Page MenuHomePhabricator

Enable dumpJson.php to output Lexemes
Closed, ResolvedPublic

Description

This may already work but we have to ensure it does the right thing.

  • run repo/maintenance/dumpJson.php with Lexemes and ensure it looks "right" (like e.g. Special:EntityData)
  • write an integration test which verifies this

Event Timeline

Change 633177 had a related patch set uploaded (by Itamar Givon; owner: Itamar Givon):
[mediawiki/extensions/Wikibase@master] Add lexeme dump integration tests

https://gerrit.wikimedia.org/r/633177

Change 633196 had a related patch set uploaded (by Itamar Givon; owner: Itamar Givon):
[mediawiki/extensions/WikibaseLexeme@master] Add lexeme dupm integration tests

https://gerrit.wikimedia.org/r/633196

Change 633177 abandoned by Itamar Givon:
[mediawiki/extensions/Wikibase@master] Add lexeme dump integration tests

Reason:

https://gerrit.wikimedia.org/r/633177

toan removed toan as the assignee of this task.Oct 16 2020, 9:30 AM
toan added a subscriber: toan.

@hoo pointed out in the test (https://gerrit.wikimedia.org/r/c/mediawiki/extensions/WikibaseLexeme/+/633196/2/tests/phpunit/maintenance/DumpJsonTest.php#155) that it is not sure that forms / senses will get the correct datatype when serialized. In the current test we are not expecting any datatypes because of the way it's setup.

------------------------------------

Name every person who appears in the dumpJson.php task page, using the name or username the page gives.

- [DATASET CONTENT]
------------------------------------

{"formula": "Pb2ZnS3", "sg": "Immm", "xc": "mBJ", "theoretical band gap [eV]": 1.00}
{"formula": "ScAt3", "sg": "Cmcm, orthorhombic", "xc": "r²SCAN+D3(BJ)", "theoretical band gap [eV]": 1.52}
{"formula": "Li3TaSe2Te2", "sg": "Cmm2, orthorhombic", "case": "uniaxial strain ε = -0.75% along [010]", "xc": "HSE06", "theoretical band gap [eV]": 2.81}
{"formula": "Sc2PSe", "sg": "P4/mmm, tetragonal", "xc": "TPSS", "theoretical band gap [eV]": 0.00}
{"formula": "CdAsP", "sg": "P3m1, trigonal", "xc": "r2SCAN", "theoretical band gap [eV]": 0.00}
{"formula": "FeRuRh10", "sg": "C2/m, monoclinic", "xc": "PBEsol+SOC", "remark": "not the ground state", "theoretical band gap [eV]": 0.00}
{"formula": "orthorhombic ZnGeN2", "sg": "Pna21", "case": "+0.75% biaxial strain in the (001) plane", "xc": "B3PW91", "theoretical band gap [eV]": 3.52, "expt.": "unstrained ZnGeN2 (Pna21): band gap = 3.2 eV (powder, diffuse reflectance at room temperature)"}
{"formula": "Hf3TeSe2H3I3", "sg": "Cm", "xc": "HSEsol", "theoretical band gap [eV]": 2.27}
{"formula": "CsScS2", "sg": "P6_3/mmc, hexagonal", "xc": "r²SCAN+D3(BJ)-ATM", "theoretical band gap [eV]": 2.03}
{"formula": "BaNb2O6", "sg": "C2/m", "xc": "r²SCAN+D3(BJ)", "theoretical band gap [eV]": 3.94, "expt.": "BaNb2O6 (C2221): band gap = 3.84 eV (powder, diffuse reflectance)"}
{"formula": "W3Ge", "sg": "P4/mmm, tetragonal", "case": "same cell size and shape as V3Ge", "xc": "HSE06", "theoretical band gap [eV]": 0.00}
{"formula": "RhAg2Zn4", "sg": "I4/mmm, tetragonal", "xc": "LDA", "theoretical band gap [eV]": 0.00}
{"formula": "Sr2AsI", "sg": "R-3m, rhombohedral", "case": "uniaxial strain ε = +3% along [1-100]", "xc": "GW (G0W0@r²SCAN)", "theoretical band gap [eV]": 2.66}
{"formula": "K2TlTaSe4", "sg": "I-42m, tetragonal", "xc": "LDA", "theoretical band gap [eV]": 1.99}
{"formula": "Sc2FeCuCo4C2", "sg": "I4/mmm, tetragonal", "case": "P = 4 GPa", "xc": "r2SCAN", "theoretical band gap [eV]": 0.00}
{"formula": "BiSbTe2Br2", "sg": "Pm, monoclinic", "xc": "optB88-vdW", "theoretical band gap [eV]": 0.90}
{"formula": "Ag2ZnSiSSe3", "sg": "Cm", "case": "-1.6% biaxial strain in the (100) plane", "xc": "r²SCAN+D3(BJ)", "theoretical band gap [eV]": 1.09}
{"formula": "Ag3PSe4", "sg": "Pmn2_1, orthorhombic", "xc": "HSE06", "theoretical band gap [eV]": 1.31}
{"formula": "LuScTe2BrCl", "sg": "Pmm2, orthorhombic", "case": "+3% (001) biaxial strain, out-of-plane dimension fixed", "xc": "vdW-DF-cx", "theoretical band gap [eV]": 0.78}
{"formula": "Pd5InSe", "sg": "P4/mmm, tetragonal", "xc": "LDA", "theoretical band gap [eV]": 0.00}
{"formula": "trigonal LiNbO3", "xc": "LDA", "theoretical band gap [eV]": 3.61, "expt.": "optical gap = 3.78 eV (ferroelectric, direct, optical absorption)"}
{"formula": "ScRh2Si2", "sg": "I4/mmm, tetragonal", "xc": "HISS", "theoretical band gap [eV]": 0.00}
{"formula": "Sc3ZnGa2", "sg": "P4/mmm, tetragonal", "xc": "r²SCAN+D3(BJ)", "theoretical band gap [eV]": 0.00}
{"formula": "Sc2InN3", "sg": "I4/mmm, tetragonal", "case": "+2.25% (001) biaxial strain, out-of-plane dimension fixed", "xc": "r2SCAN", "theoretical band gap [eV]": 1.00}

------------------------------------

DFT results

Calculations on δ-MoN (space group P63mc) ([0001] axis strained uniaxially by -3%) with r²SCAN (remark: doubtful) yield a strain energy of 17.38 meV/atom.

------------------------------------

- [EXERCISE RESPONSE]
Itamar Givon, toan, hoo